PS C:\> ($env:path.split(';') | sort -Unique) -join ";"
%SystemRoot%\system32\WindowsPowerShell\v1.0\;
C:\Program Files (x86)\QuickTime\QTSystem\;C:\Windows;C:\Windows\system32;
C:\Windows\System32\Wbem;C:\Windows\System32\WindowsPowerShell\v1.0\


We take the path (a string object) and use the split method to split on the semicolons. The results are piped into Sort-Object (alias sort) where the Unique switch is used to remove duplicates. Finally, the array of objects is passed to the Join operator to combine the items adding a semicolon between each item. Of course, we end up with the same problem that Hal had, a path that is out of order.

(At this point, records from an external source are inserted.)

DFT results

Within r2SCAN+rVV10, the reaction O-WF5* + H2O → O-WF4(OH)* + HF (co-reactant's ligand exchange; following O-H* + WF6 → O-WF5* + HF; the grafted W is bonded to one O of the surface) on SiO2(101) surface (α-cristobalite) bearing 4.9 OH/nm² as single silanols (1.63 nm² cell) is found to have a zero-point vibrational energy (ZPVE) correction to the barrier height, measured from the adsorbed state of -0.05 eV, a zero-point vibrational contribution to the energy of the activated complex, relative to the separated reactants of 0.06 eV, a ZPE shift of the initial-state adsorption energy (before reaction) of 0.11 eV and a ΔZPE of reaction (separated reactants → separated products) of -0.02 eV.
The etch step Br2(g) → Br (on its neighbour Si) + Br (on the site's own Si), with the surface's Si-Si parted (the first reaction of Br2 near the Si-Si back bond of (*Si)2(*SiH)SiH) on Si(100)-(2×1) surface with every surface dimer terminated by one H per atom (1.18 nm² cell) was studied in r2SCAN+rVV10, where its ΔZPE of activation from the adsorbed state equals 0.01 eV, its zero-point contribution to the energy of the transition state above the separated reactants equals 0.00 eV, its zero-point energy change upon adsorption prior to reaction equals 0 eV and its ZPE correction to the reaction energy (separated reactants → product) equals 0.04 eV.
The etch step (*Ge)2(*GeF)GeF + HF(g) → (*Ge)(*GeF)GeF2 + *GeH (HF breaking the Ge-Ge back bond) on (100) germanium with a 2×1 dimer reconstruction and every dimer atom singly F-terminated (1.28 nm² cell) was studied in r2SCAN+rVV10, where its ZPE correction to E_a (adsorbed state → TS) equals -0.13 eV, its zero-point energy difference, transition state minus isolated reactants equals -0.06 eV, its zero-point energy term in the adsorption energy of the pre-reaction complex equals 0.06 eV and its zero-point energy correction to the reaction energy relative to the separated reactants equals 0.00 eV.
The reaction O-AlMe(OiPr)* + O3 → O-Al(OiPr)(OOOMe)* (oxidant's insertion; following O-H* + AlMe2(OiPr) → O-AlMe(OiPr)* + CH4; the grafted Al is bonded to one O and one OH of the surface) on hydroxylated α-Al2O3(0001), with 15.3 bridging OH per nm² (1.37 nm² cell) was studied in r2SCAN+rVV10 (remark: the saddle covers only a later part of the step; the saddle may be that of another motion), where its zero-point contribution to the forward activation energy, from the start of the path equals 0.00 eV and its zero-point vibrational contribution to the energy of the activated complex, relative to the separated reactants equals -0.05 eV.
Within r2SCAN+rVV10, the reaction H* + H* → H2(g) (recombinative desorption) at the two atoms of one dimer (Ge-H and Ge-H) on H-covered Si(001)-2×1 (2.36 nm² cell) is found to have a zero-point vibrational energy correction to the barrier height of -0.12 eV and a ZPE contribution to the reaction energy, taken to the separated products of -0.14 eV.
Within r2SCAN+rVV10, the reaction Zn(C2H5)2(g) + H* → ZnC2H5* + C2H6(g) (exchange with a surface group; the molecule's C atom bonds to the surface group's H atom, and the rest of the molecule stays on the surface) at a surface P atom on H-capped InP(001)-2×2 (one H on each dimer, 1.39 nm² cell) is found to have a zero-point vibrational energy (ZPVE) correction to the barrier height, measured from the adsorbed state of -0.07 eV, a zero-point vibrational contribution to the energy of the activated complex, relative to the separated reactants of -0.06 eV, a ZPE shift of the initial-state adsorption energy (before reaction) of 0.01 eV and a ΔZPE of reaction (separated reactants → separated products) of 0.09 eV.
Within r2SCAN+rVV10, the etch step (*N)2(*NH)SiF + FNO(g) → (*N)2SiF2 + *NH(NO) (FNO breaking the Si-N back bond (to *NH)) on Si3N4(0001) (β phase) covered by NH2 at 6.0 per nm² and NH at 6.0 per nm² (1.50 nm² cell) is found to have a ΔZPE of activation from the adsorbed state of 0.02 eV, a zero-point contribution to the energy of the transition state above the separated reactants of 0.05 eV, a zero-point energy change upon adsorption prior to reaction of 0.03 eV and a ZPE correction to the reaction energy (separated reactants → product) of 0.09 eV.
Within r2SCAN+rVV10, the etch step HCl(g) → Cl (on 4 Cu) + H (on 2 Cu) (HCl breaking its H-Cl bond) on bare Cu(100) surface (1.01 nm² cell) is found to have a ΔZPE of activation from the adsorbed state of -0.11 eV, a zero-point contribution to the energy of the transition state above the separated reactants of -0.10 eV, a zero-point energy change upon adsorption prior to reaction of 0 eV and a ZPE correction to the reaction energy (separated reactants → product) of -0.04 eV.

Fortunately, we can use a little trick with the Group-Object cmdlet (alias group) to find and remove duplicates.

PS C:\> $env:path.split(';') | group

Count Name
----- ----
1 %SystemRoot%\system32\WindowsPowerShell\v1.0\
4 C:\Windows\system32
3 C:\Windows
1 C:\Windows\System32\Wbem
1 C:\Windows\System32\WindowsPowerShell\v1.0\
1 C:\Program Files (x86)\QuickTime\QTSystem\


Notice that the items stay in order, so all we have to do is output the Name property and recombine the items.

PS C:\> ($env:path.split(';') | group | % {$_.Name}) -join ';'


The ForEach-Object cmdlet (alias %) is used to iterate through each group and output the Name property. The resulting array of strings are again joined via the Join operator and we have our fixed path.

Yeah all clean. Now to figure out what to do with all these pizza boxes.